Ah, but the rest of the ad talks about “Obama’s war on religion”. Perry states that America was “intended” to be a Christian nation. I am not sure what “Obama’s war on religion” is; perhaps it’s the fact that he didn’t mention God in his Thanksgiving address. As to calling this the “holiday” season rather than the “Christmas” season—well, you can call it whatever you want, but officially you ought to include everyone, especially if you’re a government figure addressing a diverse population. I think that is sensible.
What is offensive in Perry’s ad besides the obvious homophobia is the complete and total ignorance he displays about the reality of life in this country, and American history. But you have to consider that Perry wouldn’t be where he is now if many other people didn’t also have the same level of ignorance. It is not news that people passionately believe in an America that never existed.
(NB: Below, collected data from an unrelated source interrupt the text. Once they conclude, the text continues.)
{"compound": "cubic LiZrCoSi", "space_group": "P-43m", "method": "MACE-MPA-0 (machine-learned potential)", "K_0 [GPa]": 130}
{"compound": "Mn3In2Si", "space_group": "Cmmm", "method": "OFR2", "remark": "doubtful: the cells may differ in a second way, such as a distortion that only some of them made, so their differences needn't come from the stated change", "largest local spin magnetic moment μ_spin [μB]": 3.015}
{"compound": "trigonal Al4TeSe2S", "space_group": "P3m1", "method": "r²SCAN+D3(BJ)", "enthalpy of formation [eV/atom]": -0.73}
{"compound": "monoclinic Cr4CP3", "space_group": "C2", "system": "at p = 4 GPa", "method": "DFT-PBEsol", "V/N [Å³ per atom]": 10.5}
{"compound": "SnGeSTe", "space_group": "Pm", "system": "+3% uniaxial strain along [010]", "method": "r²SCAN+rVV10", "calculated bandgap energy [eV]": 0.65}
{"compound": "tetragonal Fe2AgGa3", "space_group": "P4/mmm", "system": "treated as non-magnetic", "method": "DFT-PBEsol", "V/N [Å³ per atom]": 13.1}
{"compound": "orthorhombic CaCuO2", "space_group": "Cmmm", "method": "vdW-DF-cx", "V/N [Å³ per atom]": 11.7}
{"compound": "tetragonal CdHg3Te4", "space_group": "I-42m", "system": "+2% equibiaxial strain in (100)", "method": "Stillinger-Weber (force field)", "V/N [Å³ per atom]": 34.3}
{"compound": "SrAl6Zn4", "space_group": "P-6m2", "method": "r²SCAN+rVV10+SOC", "remark": "doubtful", "DOS within ~0.4 eV of E_F [states/eV per atom]": 0.336}
{"compound": "Hf4TlGaN2", "space_group": "P-6m2", "method": "DFT-r2SCAN", "DOS within ~0.2 eV of E_F [states/eV per atom]": 0.288}
{"compound": "Tc3Si2Te6", "space_group": "P-31c", "system": "on the lattice of Mn3Si2Te6", "method": "MS0", "remark": "doubtful: a missing or small moment may come from starting with too little spin, or none", "DOS within ~0.4 eV of E_F [states/eV per atom]": 0.529}
{"compound": "monoclinic SnSi3S8", "space_group": "C2", "system": "lattice fixed to that of SnSi3Se8", "method": "PBEsol+D3(BJ)", "calculated smallest valence-to-conduction band gap at the same k-point [eV]": 2.306}
{"compound": "cubic Sr3CaSe4", "space_group": "Pm-3m", "system": "[110]–[001] shear strain: +1.12%", "method": "HSE06@PBE", "calculated bandgap energy [eV]": 3.06}
{"compound": "monoclinic TiV3O8", "space_group": "Pm", "system": "[100]–[010] shear strain: +1.2%", "method": "DFT-r2SCAN", "⟨d_NN⟩ [Å]": 1.774, "d_min(V–first shell) [Å]": 1.681, "longest V bond length in the first coordination shell [Å]": 1.939}
{"compound": "orthorhombic TaCoPtAl5", "space_group": "Pmm2", "method": "EAM (force field)", "remark": "doubtful: it relaxed to a cell whose proportions differ from the given one's by over 8%", "V/N [Å³ per atom]": 15.5}
{"compound": "orthorhombic LaPd", "space_group": "Pnma", "method": "DFT-PBEsol", "remark": "doubtful", "enthalpy of formation [eV/atom]": -0.77, "experiment": "LaPd (Cmcm): formation enthalpy = -150 kJ/mol (298 K, high temperature calorimetry)"}
{"compound": "Zn4O3Se", "space_group": "I-42m", "method": "WC", "remark": "doubtful: it includes the strain energy of another functional's geometry", "enthalpy of formation [eV/atom]": -1.17}
{"compound": "monoclinic InB3P4", "space_group": "Cm", "method": "MS1", "enthalpy of formation [eV/atom]": 0.03}
{"compound": "CaPdPO6", "space_group": "P312", "system": "-1.2% biaxial strain in the (0001) plane", "method": "DFT-PBEsol", "V/N [Å³ per atom]": 11.2}
{"compound": "Ag6AsPTe8", "space_group": "Pm", "method": "DFT-r2SCAN", "V/N [Å³ per atom]": 30.9}
{"compound": "NbWRu2Co2", "space_group": "Imm2", "method": "DFT-HSE06", "DOS within ~0.2 eV of E_F [states/eV per atom]": 0.515, "spin polarisation in the vicinity of the Fermi level [%]": 1.06, "largest local spin magnetic moment μ_spin [μB]": 2.160}
{"compound": "trigonal Ca2CoI6", "space_group": "P-31m", "system": "at p = 1 GPa", "method": "r²SCAN+rVV10", "cell length a [Å]": 7.426, "unit-cell parameter c [Å]": 6.722, "ρ [g/cc]": 4.659, "⟨d_NN⟩ [Å]": 2.895, "average distance from the Co site to its 6 nearest neighbors [Å]": 2.841}
{"compound": "orthorhombic Ni2Co3Ga", "space_group": "Cmmm", "method": "DFT-PBEsol", "ρ [g/cc]": 9.213, "⟨d_NN⟩ [Å]": 2.425, "cell length a [Å]": 3.455, "cell parameter along the b axis [Å]": 10.49, "unit-cell parameter c [Å]": 3.619, "average distance from the Ni site to its 8 nearest neighbors [Å]": 2.460}
{"compound": "orthorhombic CaIrGaSn", "space_group": "Cmc2_1", "system": "at p = 2 GPa", "method": "PET-OMat-S (machine-learned potential)", "V/N [Å³ per atom]": 20.6}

While some of the Founding Fathers might have been Christians, many were Deists. You can read a good summary of Deism and its influence on the American founders here. Deism does talk about belief in God, but outside the context of Christianity and Christian churches. It extolled nature and natural law over Christian belief, and was a byproduct of the Rationalist era. We don’t hear about Deism today, but a lot of its ideas have been subsumed by the Unitarian Universalists. While they don’t reject Christianity or the Bible (or any religion), they don’t give it any exceptional status, either. Hence the “universalist” part—it includes everyone, regardless of belief.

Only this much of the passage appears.